Although the board members stand behind the new draft, board member and veterinarian Tom Rose said he has reservations. While he supports the ban and is “thoroughly convinced of the dangers of secondhand smoke,” he is concerned that the ban could economically disadvantage some businesses, such as restaurants with no outdoor dining areas.

“I’m very eager to hear what the public has to say about this,” Rose said.

Matthew Jenne, a co-owner of Addison’s and Sophia’s restaurants, supports the ban but would like the ordinance to include a provision allowing smoking in bars at night.

“It goes with the atmosphere,” he said. “People who drink at the bar generally want to smoke, too.”

Rose’s concerns were echoed by Boone Liberty Coalition spokesman John Dupuy. He was the primary owner of Ninth Street Deli for the past few years until recently selling most of the shares.
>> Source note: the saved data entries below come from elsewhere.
Computed values

diaspore (HAlO2) [Pnma], (010) face, 4.3 Å film
functional: DFT (PBE)
remark: doubtful: it includes the strain energy of another functional's geometry
surface energy per unit area: 1.53 J/m²
measured: HAlO2 (boehmite, Cmcm): mean surface energy = 0.5 J/m²

TaNbN2 [Pmm2], C substituting for N (next to 2 Nb and 4 Ta), 12.5% C
functional: DFT (PBEsol)
remark: doubtful
DOS within ~0.4 eV of EF: 0.238 states/eV per atom

Be2CdZnTe3Se [Cm], (010) face, 10.3 Å film
functional: HSE06@PBE
computed Eg^dir: 2.883 eV

Ti3Nb3Al2C4 [P3m1]
functional: DFT (r2SCAN)
DOS within ~0.4 eV of EF: 0.341 states/eV per atom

compound  symmetry  theory  bulk modulus K [GPa]
CaB₂SiS₆  P1, triclinic  MACE-MPA-0 (machine-learned potential)  37
MgCuIn  F4̄3m, cubic  DFT-PBEsol  65
Ag4SnSb  P4mm  DFT-r2SCAN  78
BaIrNiZn  R3m, rhombohedral  DFT-PBEsol  79
KSrMgIn  F4̄3m, cubic  DFT-PBEsol  19
Ti2Mo2Ru  I4/mmm  PET-OMat-S (machine-learned potential)  202
BiSc₂AlN₄  Pmmm, orthorhombic  DFT-HSE06  194
NbVAl  Imma, orthorhombic  PET-OMat-S (machine-learned potential)  154
TiNiCuAl  F4̄3m, cubic  DFT-PBEsol  165
Ta₂WAl₉  Fmmm, orthorhombic  MACE-MPA-0 (machine-learned potential)  161
Bi₂Se₂ICl  Cm, monoclinic  rVV10  22
RbScGeBr₆  P312, trigonal  DFT-PBEsol  13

DFT results

According to r2SCAN meta-GGA, HfPdZn [P4/mmm] has a DOS at E$_{F}$ of 0.29 per eV per atom. At the r2SCAN+U level, Li$_{4}$AlCrO$_{6}$ [C2] shows a m* of holes at 2° from the a-axis of 2.3 m_0, a hole effective mass at 2° from the normal to the ab plane of 3.6 m_0 and a b-axis hole effective mass of 4.4 m_0.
crystal; symmetry; theory; enthalpy of formation [eV atom⁻¹]
beta-SiB₃; -; r²SCAN; -0.04
orthorhombic Ag₃TaSe₂S₂; Cmm2; r2SCAN+rVV10; -0.47
Ba3LaBiS6; R-3c; r2SCAN+rVV10; -2.05
BaLa2NiO5; Immm; r2SCAN+U; -3.01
Computed values

| Compound | Symmetry | Method | Remark | ΔE_mix vs. P63/mmc BaTiTe₃ and P63/mmc SrTiTe₃ [meV atom⁻¹] |
|---|---|---|---|---|
| BaSrTi2Te6 | P-6m2 | GGA-PBE | doubtful: the cell and its end members may not have kept one structure | 1.399 |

First-principles data

| Crystal | Symmetry | lab value | Functional | Result |
|---|---|---|---|---|
| half-Heusler MgPdSb | - | - | PBEsol | cell volume per atom 20.5 Å³ per atom |
| hexagonal diamond silicon | - | band gap 1.2 eV (4-layer polytype, optical transmission) | GW (G₀W₀@LDA) | calculated band gap 1.00 eV |
| RhPtAgAl$_{3}$ | P4mm, no. 99 | - | PBEsol | calculated density 9.325 g/cm^3; average distance from each atom to its closest neighbor 2.620 Å; cell parameter a 3.054 Å; unit-cell edge length c 9.293 Å; ⟨d$_{NN}$⟩ (Ag site, 8-fold coordination) 2.759 Å |
| germanium triphosphide | R$\bar{3}$m, no. 166 | - | r2SCAN | E$_{f}$ 0.03 eV atom⁻¹ |
| L12 Pt$_{3}$Pb | - | a = 4.05 Å (AuCu3 I type (L1_2)) | PBEsol | calculated density 19.65 g/cm^3; average distance from each atom to its closest neighbor 2.872 Å; cell parameter a 4.061 Å; ⟨d$_{NN}$⟩ (Pt site, 12-fold coordination) 2.872 Å |
| RuRhAgAl | F$\bar{4}$3m, no. 216 | - | PBEsol | lowest zone-center optical phonon frequency (negative if imaginary) 153.0 1/cm |
| hafnium silicate | I4$_{1}$/amd, no. 141 | volume 10.73 Å³/atom (diffraction) | PBE | cell volume per atom 11.1 Å³ per atom |
| AlBAs2 | P-4m2 | - | GW (G₀W₀@PBE) | calculated lowest direct bandgap 1.308 eV |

He banned smoking inside the deli within the first month he owned it but permitted customers to smoke on the outdoor patio.

“We’re lucky enough to have patio space, but that’s something everyone can’t have,” Dupuy said.

Dupuy said he and his organization do not support the ban because it interferes with each business’s right to make its own choices.

“The decision to go smoking or nonsmoking is part and parcel to the entertainment experience that restaurant is offering,” he said.

While he said that he understands that smoking is a health risk and thinks the Board of Health is well-intentioned, “people should have the right to make a bad choice.”

The public is invited to offer their opinions at the 6 p.m. March 7 hearing, with the location to be determined later. March 23 has been selected as an alternate date.